INVESTMENT MANAGEMENT AGREEMENT
XX XXXXX INCOME + GROWTH FUND, INC.
July 1, 1998
XX Xxxxx Securities Corporation
Xxxxxxxxx Xxxxxx
Xxx Xxxx, Xxx Xxxx 00000
Dear Sirs:
XX Xxxxx Income + Growth Fund, Inc. (the "Fund"), a corporation
organized under the laws of the State of Maryland, herewith confirms its
agreement with XX Xxxxx Securities Corporation ("XX Xxxxx"), as follows:
1. INVESTMENT DESCRIPTION; APPOINTMENT
The Fund desires to employ its capital by investing and reinvesting in
investments of the kind and in accordance with the limitations specified in
its Articles of Incorporation, as amended, and in its Prospectuses and
Statements of Additional Information as from time to time in effect, and in
such manner and to such extent as may from time to time be approved by the
Board of Directors of the Fund. Copies of the Fund's Prospectuses,
Statements of Additional Information and Articles of Incorporation, as
amended, have been or will be submitted to XX Xxxxx. The Fund desires to
employ and hereby appoints XX Xxxxx to act as investment manager to its
portfolio (the "Portfolio").
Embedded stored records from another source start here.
Computed values

compound  symmetry  system  functional  remark  result
a-Si₃N₄ surface bearing 4.3 NH₂ groups and 4.3 NH groups per nm²  -  MoO2Cl2 adsorbed on a full inhibitor layer of pinacolborane (bound by HBpin + H* → BC6H12O2* + H2; 1.7 per nm²), surface cell area 1.16 nm², p = 10 Pa  transition-state theory on optB88-vdW//r2SCAN+rVV10  not checked against measurements; one patch of a glass that a learned potential made; the slab has a lower form; with estimated vibrations  log10 of the fractional coverage of physisorbed or chemisorbed intact molecules in equilibrium with the gas at 400 °C, not counting reactions -7.8
tungsten  #223  Ru diffusion via vacancies, W-site substitutional–vacancy pair, vacancy also on the W site  r²SCAN  -  Bader charge of Ru in the lowest-energy configuration -0.97 e; Ru magnetic moment in the lowest-energy configuration 0.0 μB; ΔV_rel (ground state) -9.2 Å^3; d_min(Ru-W) in the lowest-energy configuration 2.73 Å
clean Ru(0001)  -  reaction CoCp2 → Co(C5H5)* + C5H5* (CoCp2 = bis(cyclopentadienyl)cobalt), surface cell area 1.01 nm², p = 10 Pa  transition-state theory on r2SCAN+rVV10  this method missed its lab check on sticking probabilities; a higher saddle may lie on the way; an unconfirmed saddle; crowded by its periodic images; with estimated vibrations  lg(r_net / s⁻¹) per site, competing pathways excluded, T = 150 °C 4.3; lg(r_net / s⁻¹) per site, competing pathways excluded, T = 250 °C 4.2; lg(r_net / s⁻¹) per site, competing pathways excluded, T = 350 °C 4.2; lg(r_net / s⁻¹) per site, competing pathways excluded, T = 450 °C 4.2
silicon carbide  #186  4H phase, sheared along [1̄21̄0] on (101̄0), remaining stresses zero  r²SCAN  -  strain energy at 1.4% shear strain 1.3 meV/atom; strain energy at 3.5% shear strain 8.2 meV/atom; strain energy at 7% shear strain 32.7 meV/atom; strain energy at 10.5% shear strain 72.4 meV/atom; strain energy at 14% shear strain 126.1 meV/atom; strain energy at 17.5% shear strain 192.1 meV/atom
F-covered monoclinic HfO₂(1̄11), 18.3 F atoms/nm²  -  reaction Hf(OCH3)* + 3 F* → Hf vacancy + HfF3(OCH3)(g) at a top Hf atom (originally bonded to already come out onto the surface, 6.3 Å from its site, and has 6 F), rebuilt surface structure, A_cell = 1.31 nm²  ωB97M-V//r2SCAN+rVV10  not checked against measurements; includes a rearrangement of the surface; the surface has many rebuilt forms, and lower ones may exist; the surface is metastable, as it has a lower form  desorption energy of the etching product 3.23 eV
hydrolytic Si–N scission mediated by aqueous H₃PO₄ in a Si(NHSiH₃)₂F-NHSiH₃ cluster representing silicon nitride  -  1 M etchant, 3 more waters treated explicitly, associative channel  ωB97M-V/SMD//B3LYP-D4  this method missed its lab check  Gibbs energy of the seventh transition state relative to the separated reactants (H transfer, 25 °C) 15.8 kJ/mol; ΔG(INT7) vs. separated reactants (adduct, 25 °C) 12.8 kJ mol⁻¹; Gibbs energy of the eighth transition state relative to the separated reactants (Si-N breaks, 25 °C) 24.4 kJ/mol; ΔG_PC relative to isolated reactants (T = 25 °C) -24.5 kJ mol⁻¹
orthorhombic (oIII, Pca2_1) Hf₀.₂₅Zr₀.₇₅O₂ with 4.69% of its oxygen sites left vacant without charge compensation  -  stress-free, one Zr₂₄Hf₈O₆₁ SQS, most favourable unconstrained ferroelectric reversal path identified in a cell of 32 f.u.  HSE06 on r2SCAN+rVV10 geometries  not checked against measurements; the saddle didn't fully converge; the saddle is unconfirmed; a path that begins at a vacancy wasn't tried  energy barrier to polarisation reversal, ΔE_b 46.5 meV per formula unit
orthorhombic perovskite SrNbO₃  -  r2SCAN-optimized geometry with lattice parameters a < c < b  GGA-PBEsol  -  areal ballistic conductance for transport normal to the (001) plane 0.512 ×10¹⁵ S/m²; areal ballistic conductance for transport normal to the (100) plane 0.517 ×10¹⁵ S/m²; areal ballistic conductance for transport normal to the (010) plane 0.444 ×10¹⁵ S/m²; areal ballistic conductance for transport normal to the (110) plane 0.534 ×10¹⁵ S/m²; areal ballistic conductance for transport normal to the (101) plane 0.451 ×10¹⁵ S/m²; areal ballistic conductance for transport normal to the (011) plane 0.531 ×10¹⁵ S/m²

AgGaSn [I4mm]
functional: PET-OMat-S (machine-learned potential)
cell volume per atom: 21.3 Å³ per atom

SnSi3C2Ge2 [Pmm2, no. 25], +1.6% isotropic strain within the (001) plane
functional: DFT (LDA)
density of states N(E) averaged over approximately E_F ± 0.2 eV: 0.230 states/eV per atom

Heusler MnPd2Sb
functional: DFT (LDA)
density of states N(E) averaged over approximately E_F ± 0.2 eV: 0.456 states/eV per atom
Fermi-surface average of v_F: 5.235 10⁵ m/s
spin polarisation in the vicinity of the Fermi level: -19.21 %
maximum site-projected spin moment: 3.864 Bohr magnetons
expt.: ordered moment 4.4 μB (for Mn, magnetic and neutron diffraction study)

ZrAu4 [Pnma, no. 62], +2.25% shear deformation between [100] and [010]
functional: MACE-MPA-0 (machine-learned potential)
energy difference ΔE with respect to the unstrained lattice: 0.939 meV/atom
τ_shear: 0.724 GPa

CaFeSi2O6 hedenbergite, -2.25% uniaxial strain parallel to [001]
functional: DFT (r2SCAN)
lattice parameter a: 9.881 Å
unit cell dimension b: 9.043 Å
unit-cell edge length c: 5.086 Å
volumetric mass density: 3.720 g/cc
average nearest-neighbor distance ⟨d_NN⟩: 1.733 Å
shortest Si–neighbor distance in the first coordination shell: 1.591 Å
expt.: CaFeSi2O6 (C2/c): a = 9.843, b = 9.007, c = 5.24 Å (1.4 K, powder neutron diffraction, on the paper's own axes); unstrained CaFeSi2O6 (hedenbergite, C2/c): density 3.5 g/cm³ (specific gravity, natural mineral)

β-ZrNCl
functional: r2SCAN+D3(BJ)
reciprocal of the direction-averaged inverse hole effective mass: 0.962 m_e

TiVO4 [P21/c, no. 14]
functional: DFT-PBEsol
remark: doubtful
density of states N(E) averaged over approximately E_F ± 0.4 eV: 0.416 states/eV per atom
spin polarisation in the vicinity of the Fermi level: 78.25 %

wurtzite SnC
functional: rVV10
cell volume per atom: 16.9 Å³ per atom

GeCrTe3, 2D sheet
functional: DFT-PBE
E_vac − E_CBM: 4.61 eV

stishovite (SiO2) [P42/mnm], +3% uniaxial strain along [110]
functional: DFT-PBEsol
cell volume per atom: 8.1 Å³ per atom
expt.: unstrained SiO2 (P42/mnm): volume 7.75 Å³/atom (diffraction)

6H-SiC [P63mc, no. 186]
functional: DFT-PBE
Hill-averaged shear modulus G_H: 185.7 GPa
Young's modulus (Voigt–Reuss–Hill average): 431.6 GPa
elastic stiffness coefficient c11: 483.7 GPa
elastic stiffness coefficient c12: 105.3 GPa
elastic stiffness coefficient c13: 52.00 GPa
expt.: shear modulus 183 GPa (α (mainly 6H), ceramic, pressureless sintered with B, residual graphite, density 3.163 g/cm3, ultrasonic wave speeds), Young's modulus 410 GPa (α (mainly 6H), ceramic, 99.3% dense, sintered with 3700 ppm B, minor graphite), C11 500 GPa (6H, 70 to 300 K), C12 92 GPa (6H, 300 K, ultrasonic resonance), C13 52 GPa (6H)

perovskite NaSbO3, Pnma symmetry before optimization
functional: DFT-PBEsol
cell volume per atom: 11.5 Å³ per atom
expt.: volume 11.21 Å³/atom (diffraction)

AgCuZn2 [P4/mmm]
functional: WC
density of states N(E) averaged over approximately E_F ± 0.2 eV: 0.256 states/eV per atom
Fermi-surface average of v_F: 11.93 10⁵ m/s

MgMn4O8 [R-3m, no. 166], magnetic moments reversed on every other (11-20) plane
functional: DFT-PBEsol
cell volume per atom: 10.8 Å³ per atom

CsCl-type MgPd [Pm-3m, no. 221], +1% uniaxial strain parallel to [001]
functional: PET-MAD-S 1.6 (machine-learned potential)
remark: without LO-TO splitting
highest phonon wavenumber at q = 0 (without LO–TO splitting): 242 cm⁻¹

Lu5Co19B2C4 [P6/mmm, no. 191]
functional: DFT-PBE
formation energy: -0.24 eV per atom

GeSi3O8 [P3]
functional: DFT-PBE
formation energy: -2.48 eV per atom

NaLiClBr [R3m, no. 160]
functional: DFT-PBE
frequency of the lowest Γ-point optical mode (negative values denote imaginary frequencies): 78.81 cm⁻¹
one-third of the trace of the high-frequency dielectric tensor: 2.900
directionally averaged long-wavelength refractive index: 1.703
birefringence n_∥ − n_⊥ relative to the optic axis: -0.009

HfTa2NbC4 [I4/mmm, no. 139], +2.25% isotropic strain within the (110) plane
functional: DFT-PBEsol
density of states N(E) averaged over approximately E_F ± 0.2 eV: 0.303 states/eV per atom
energy difference ΔE with respect to the unstrained lattice: 22.67 meV/atom
average of the two in-plane principal stresses (tension taken as positive): 14.05 GPa

GaAl2BN4 [Amm2]
functional: PBE+D3(BJ)
reciprocal of the direction-averaged inverse hole effective mass: 1.980 m_e

InS [P63/mmc, no. 194]
functional: HSE06+D3(BJ)
calculated E_g (direct): 1.734 eV
expt.: InS (β, orthorhombic): smallest direct gap 2.58 eV

In3GaAlN5 [R3m, no. 160]
functional: DFT-PBEsol
remark: doubtful: the gap is so narrow that the bands may be inverted
average electron effective mass: 0.05 m_e

MgGeN2 [R3m, no. 160], +0.75% isotropic strain within the (0001) plane
functional: PBE0@PBE
calculated band gap E_g: 2.04 eV
expt.: MgGeN2 (Pna21): band gap 4.28 eV (film, optical transmittance)

rock-salt InN [Fm-3m, no. 225]
functional: DFT (LDA)
cell volume per atom: 12.5 Å³ per atom
expt.: InN (P63mc): volume 15.39 Å³/atom (diffraction)

HfV2H4 [I41/a, no. 88], -0.5% isotropic strain within the (001) plane
functional: PET-OMat-S (machine-learned potential)
energy difference ΔE with respect to the unstrained lattice: 0.328 meV/atom
average of the two in-plane principal stresses (tension taken as positive): -1.286 GPa

K2RbBiCl6 [Fm-3m, no. 225], at 4.5 GPa
functional: DFT-PBEsol
cell volume per atom: 31.2 Å³ per atom

ScYAl2O6 [P-3m1, no. 164]
functional: DFT-PBEsol
reciprocal of the direction-averaged inverse hole effective mass: 1.166 m_e

In2AlGaS6 [P-6m2, no. 187]
functional: HSE06@PBE
calculated band gap E_g: 1.30 eV

orthorhombic Sr2Si, +0.75% isotropic strain within the (010) plane
functional: PET-MAD-S 1.6 (machine-learned potential)
energy difference ΔE with respect to the unstrained lattice: 0.659 meV/atom
average of the two in-plane principal stresses (tension taken as positive): 0.436 GPa

Sn2GePb [P3m1, no. 156]
functional: PBE+SOC
density of states N(E) averaged over approximately E_F ± 0.2 eV: 0.158 states/eV per atom

PbCdTe2 [P-6m2, no. 187]
functional: PBE+D3(BJ)
density of states N(E) averaged over approximately E_F ± 0.2 eV: 0.043 states/eV per atom

GaS [R3m, no. 160], +2.4% uniaxial strain parallel to [0001]
functional: PBEsol+D3(BJ)
average electron effective mass: 0.42 m_e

XX Xxxxx accepts the appointment and agrees to
furnish the services set forth below for the compensation set forth below.
2. SERVICES AS INVESTMENT MANAGER
Subject to the supervision and direction of the Board of Directors of
the Fund, XX Xxxxx will (a) act in strict conformity with the Fund's Articles
of Incorporation and By-laws, the Investment Company Act of 1940 (the "Act")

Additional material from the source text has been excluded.